Binary divisive clustering

Two new clustering methods are introduced towards the end of Chapter 3 in CiMC, the first still a hierarchical clustering method leading to a tree diagram, but a divisive rather than agglomerative algorithm in which all samples start off in a single group and are then split into two groups, each of those then further sub-divided into two, and so on until some stopping rule is activated. The sub-groups are not constrained to be of comparable sizes, in fact may sometimes be a split of n samples into a group of size n–1 and a singleton. In keeping with the principles embodied by the PRIMER package, the criterion which is maximised in making each split is the non-parametric ANOSIM R statistic of Section 9, used as a pure measure of group separation for a multivariate set of samples (and not in any way as a test statistic). R is essentially the difference between the averages of rank dissimilarities between two groups and averaged rank dissimilarity within those groups, suitably scaled so that it takes values up to +1 (perfect rank separation, in which all dissimilarities between the groups are larger than any dissimilarities within either group). After each binary division, the dissimilarities among samples within each new group are re-ranked, and used to maximise R in a further binary division. Even for quite modest sample sizes, evaluating R for all possible splits into two groups can be prohibitive, so a search algorithm is required and the number of random restarts of that process needs to be specified (default 10, but increase this if the routine runs quickly). A range of different stopping rules are allowed, which can be used in combination: a) a split which would produce a group of size n or less is never made (n specified); b) groups of size <n are never split (n specified); c) a split is not made if the largest R is less than a specified value; d) a group is never split if a SIMPROF test of its samples cannot reject the hypothesis of ‘no structure’ within that group – this is the least arbitrary and most natural of the stopping rules, a natural counterpart to the stopping rule for interpretation used for the agglomerative clustering described earlier.

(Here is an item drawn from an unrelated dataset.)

"bader_charge_e": 1.77}, "Hf": {"coordination": 6.6, "bond_A": 2.103, "bader_charge_e": 2.73}, "O": {"coordination": 3.4, "bond_A": 2.103, "bader_charge_e": -1.37}}, "mean_anion_shifts_from_fluorite_A": {"tetragonal_along_a": 0.26, "polar_along_c": -0.133, "antipolar_along_c": 0.107}, "mean_stress_in_the_plane_GPa": -17.2}, "gap_eV": {"r²SCAN+rVV10": 4.49, "HSE06": 5.64}}}, "across the cation planes": {"motion": "The threefold oxygens go on through a plane of cations, by the Pbcm structure. That moves charge the opposite way to the other two routes.", "barrier_meV_per_formula_unit": {"r²SCAN+rVV10": 113.7, "r²SCAN": 123.3, "PBEsol": 112.4, "LDA": 110.9, "HSE06": 125.0}, "polarisation_uC_per_cm2": {"r²SCAN+rVV10": 65.3, "r²SCAN": 65.9, "PBEsol": 65.3, "LDA": 66.2}, "steepest_slope_as_a_field_there_and_back_MV_per_cm": {"r²SCAN+rVV10": [20.4, 19.5], "r²SCAN": [20.8, 20.2], "PBEsol": [20.7, 19.8], "LDA": [21.5, 21.1]}, "reversed_state's_energy_meV_per_formula_unit": {"r²SCAN+rVV10": -0.1, "r²SCAN": -0.1, "PBEsol": -0.1, "LDA": -0.1}, "r²SCAN+rVV10": {"anions'_mean_travel_against_the_cations_A": 0.68, "effective_charge_of_an_anion_over_that_travel_e": -1.93, "images": {"charge_switched_uC_per_cm2": [0.0, 4.9, 10.9, 18.7, 27.1, 36.8, 46.4, 57.7, 64.1, 67.3, 74.3, 84.4, 95.3, 105.0, 114.5, 123.2, 130.5], "energy_meV_per_formula_unit": [0.0, 8.6, 31.5, 62.1, 89.5, 108.6, 113.8, 108.9, 111.6, 105.6, 102.7, 113.0, 101.1, 70.9, 34.3, 8.6, -0.1], "largest_force_left_eV_per_A": 0.08}}, "top": {"r²SCAN+rVV10": {"a_b_c_A": [5.066, 4.865, 5.166], "angles_deg": [91.0, 90.4, 90.0], "volume_per_cation_site_A3": 31.82, "by_element": {"Mg": {"coordination": 4.9, "bond_A": 2.018, "bader_charge_e": 1.76}, "Hf": {"coordination": 6.4, "bond_A": 2.105, "bader_charge_e": 2.71}, "O": {"coordination": 3.2, "bond_A": 2.095, "bader_charge_e": -1.36}}, "mean_anion_shifts_from_fluorite_A": {"tetragonal_along_a": 0.354, "polar_along_c": 0.543,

A parallel routine Analyse>Cluster>LINKTREE is described in Section 13 (called linkage trees), a constrained divisive clustering in which binary splits of, for example, biotic community samples are made in the same way (by maximising R), but only if an environmental variable can be found that takes a non-overlapping range of values in the two groups produced (a possible ‘explanation’ for that split therefore). In contrast, this new routine to PRIMER 7 is a completely unconstrained tree, accessed by Analyse>Cluster>UNCTREE: each sample is divided to maximise R, based only on the input resemblance matrix, e.g. the community similarities, without external constraints.